▶ Your task:
Please reproduce the entries below exactly, starting at the first line and ending with the line that holds "L12 CoPt3, -, -, AM05, -, magnetic".

---

DFT results

formula, symmetry, case, theory, remark, result, observed
chalcopyrite CuGaS2, I-42d, -, revTPSS, -, lattice constant a 5.333 Å; lattice constant c 10.549 Å, "a = 5.35 Å (chalcopyrite, 300 K)"
RhGa3, P42/mnm, -, RPBE, -, lattice constant a 6.598 Å; lattice constant c 6.745 Å, "a = 6.481, c = 6.527 Å (powder XRD)"
NaCl-type lutetium mononitride, -, -, PBE0, -, volume 13.5 Å³ per atom, volume = 13.53 Å³/atom (diffraction)
LaNi, Cmcm, on the r2SCAN structure, RPA, -, formation energy -0.22 eV per atom, formation enthalpy = -49.6 kJ/mol (CrB type)
hcp Ru, P63/mmc, -, r2SCAN+D3, -, bulk modulus 351 GPa, bulk modulus = 321 GPa
L12 YPt3, -, -, r2SCANh, -, formation energy -1.11 eV per atom, "formation enthalpy = -348 kJ/mol (give or take 0.021, by direct synthesis calorimetry)"
zinc-blende ZnSe, F-43m, -, HSEsol, "of the electrons alone, at long wavelengths", refractive index 2.48; birefringence 0.000, refractive index = 2.66 (wavelength given as 500-600 nm)
cotunnite (PbCl2), Pnma, -, B3LYP, -, volume 30.3 Å³ per atom, volume = 25.91 Å³/atom (diffraction)
CsCl-type IrAl, -, -, optB86b-vdW, -, lattice constant a 3.003 Å, a = 2.983 Å (powder)
nickel(II) orthosilicate spinel, -, -, HSEsol, in its own antiferromagnetic order, magnetic moment 0.00 μB per atom, -
L12 CoPt3, -, -, AM05, -, magnetic moment 0.70 μB per atom, saturation moment per atom = 0.61 μB
olivine-type Mg2GeSe4, -, on the r2SCAN structure, DD-r2SCANH with spin-orbit coupling, -, calculated least direct gap 2.87 eV, "band gap = 2.02 eV (orthorhombic, single crystal)"
rock salt lanthanum monotelluride, -, -, vdW-DF3-opt2, -, volume 33.3 Å³ per atom, volume = 33.11 Å³/atom (diffraction)
tetragonal zircon bismuth orthovanadate, -, -, r2SCAN+rVV10, -, cohesive energy 5.30 eV per atom, -
rutile manganese difluoride, "P42/mnm, tetragonal", -, AM05, without LO-TO splitting, highest zone-center phonon 442 cm⁻¹, highest zone-centre phonon = 476 cm⁻¹ (polarized Raman scattering at room temperature)
alpha-strontium metasilicate, "C2/c, monoclinic", -, BLYP, -, formation energy -3.13 eV per atom, "formation enthalpy = -1633.9 kJ/mol, or -3.3868 eV/atom (298 K)"
h-YMO, "P63cm, hexagonal", -, DFT-HSE06, -, volume 12.3 Å³ per atom, volume = 12.49 Å³/atom (diffraction)
Cu3CdTi4O12, "Im-3, cubic", -, HSE06+D3, -, volume 9.8 Å³ per atom, volume = 10.09 Å³/atom (diffraction)
C15 ZrZn2, -, -, HSEsol, -, volume 16.4 Å³ per atom, volume = 16.86 Å³/atom (diffraction)
chalcopyrite copper indium disulfide, -, -, DFT-r2SCAN, -, longitudinal speed of sound 4.77 km/s; transverse speed of sound 2.41 km/s; Debye temperature 287 K, "Debye temperature = 273 K (calorimetric, low-temperature heat capacity)"
Bi6Cu3S10I, "Pnma, orthorhombic", -, DFT-HSE06, -, lattice constant a 17.622 Å; lattice constant b 4.003 Å; lattice constant c 27.500 Å, "a = 17.476, b = 4.008, c = 27.391 Å (296 K, diffraction, on the paper's own axes)"
Re2P, "Pnma, orthorhombic", -, optB88-vdW, -, formation energy -0.23 eV per atom, -
CsYHgSe3, Cmcm, on the r2SCAN+rVV10 structure, DFT-HSE06, -, calculated band gap 2.36 eV, "band gap = 2.54 eV (single crystal, (001) face, single-crystal optical absorption)"
cubic SrTiO3, Pm-3m, -, BLYP, -, isotropic shear modulus 103 GPa; isotropic Young's modulus 254 GPa; isotropic Poisson's ratio 0.238; elastic constant C11 290 GPa; elastic constant C12 96.7 GPa; elastic constant C13 96.7 GPa, "shear modulus = 117 GPa (perovskite, isotropic aggregate), Young's modulus = 285 GPa, Poisson's ratio = 0.226 (perovskite, cubic, 298 K, Hill average of single-crystal constants, ultrasonic pulse), C11 = 322 GPa (cubic perovskite, resonant ultrasound spectroscopy), C12 = 102.5 GPa (single crystal, 293 K, ultrasonic)"
Hg3Se2Br2, "C2/m, monoclinic", on the r2SCAN+rVV10 structure, evGW0, -, calculated least direct gap 2.98 eV, band gap = 2.22 eV (direct)
pyrochlore La2Hf2O7, Fd-3m, -, r2SCAN+rVV10, -, volume 14.1 Å³ per atom, -
B2 cobalt monoaluminide, -, -, r2SCAN+D4, -, formation energy -0.56 eV per atom, formation enthalpy = -110 kJ/mol (thermochemical measurement)
ZnSc2S4 thiospinel, -, on the r2SCAN structure, evGW0, -, calculated band gap 2.31 eV, "band gap = 2.07 eV (powder, diffuse reflectance)"
Pb3Bi(PO4)3, "Cc, monoclinic", -, revPBE+D3, it relaxed far from the starting structure, formation energy -1.86 eV per atom, -
Pb5Ge3O11 (PGO), "P3, trigonal", -, DFT-PBE, -, elastic constant C33 64.7 GPa; elastic constant C44 16.6 GPa; elastic constant C66 18.3 GPa, "C33 = 94.2 GPa (298 K, ultrasonic), C44 = 22.3 GPa (298 K, ultrasonic), C66 = 21.1 GPa (298 K, ultrasonic)"
zircon-type yttrium orthoarsenate, "I41/amd, tetragonal", on the r2SCAN structure, "r2SCAN with independent particles and HSE06's gap, where absorption reaches 1 per μm", -, calculated optical gap 6.49 eV, -
gadolinium orthoaluminate perovskite, -, -, PBE0, -, static dielectric constant 18.7, "static permittivity = 18.4 (ceramic, at 10 GHz)"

---

▶ Response box:
DFT results

formula, symmetry, case, theory, remark, result, observed
chalcopyrite CuGaS2, I-42d, -, revTPSS, -, lattice constant a 5.333 Å; lattice constant c 10.549 Å, "a = 5.35 Å (chalcopyrite, 300 K)"
RhGa3, P42/mnm, -, RPBE, -, lattice constant a 6.598 Å; lattice constant c 6.745 Å, "a = 6.481, c = 6.527 Å (powder XRD)"
NaCl-type lutetium mononitride, -, -, PBE0, -, volume 13.5 Å³ per atom, volume = 13.53 Å³/atom (diffraction)
LaNi, Cmcm, on the r2SCAN structure, RPA, -, formation energy -0.22 eV per atom, formation enthalpy = -49.6 kJ/mol (CrB type)
hcp Ru, P63/mmc, -, r2SCAN+D3, -, bulk modulus 351 GPa, bulk modulus = 321 GPa
L12 YPt3, -, -, r2SCANh, -, formation energy -1.11 eV per atom, "formation enthalpy = -348 kJ/mol (give or take 0.021, by direct synthesis calorimetry)"
zinc-blende ZnSe, F-43m, -, HSEsol, "of the electrons alone, at long wavelengths", refractive index 2.48; birefringence 0.000, refractive index = 2.66 (wavelength given as 500-600 nm)
cotunnite (PbCl2), Pnma, -, B3LYP, -, volume 30.3 Å³ per atom, volume = 25.91 Å³/atom (diffraction)
CsCl-type IrAl, -, -, optB86b-vdW, -, lattice constant a 3.003 Å, a = 2.983 Å (powder)
nickel(II) orthosilicate spinel, -, -, HSEsol, in its own antiferromagnetic order, magnetic moment 0.00 μB per atom, -
L12 CoPt3, -, -, AM05, -, magnetic moment 0.70 μB per atom, saturation moment per atom = 0.61 μB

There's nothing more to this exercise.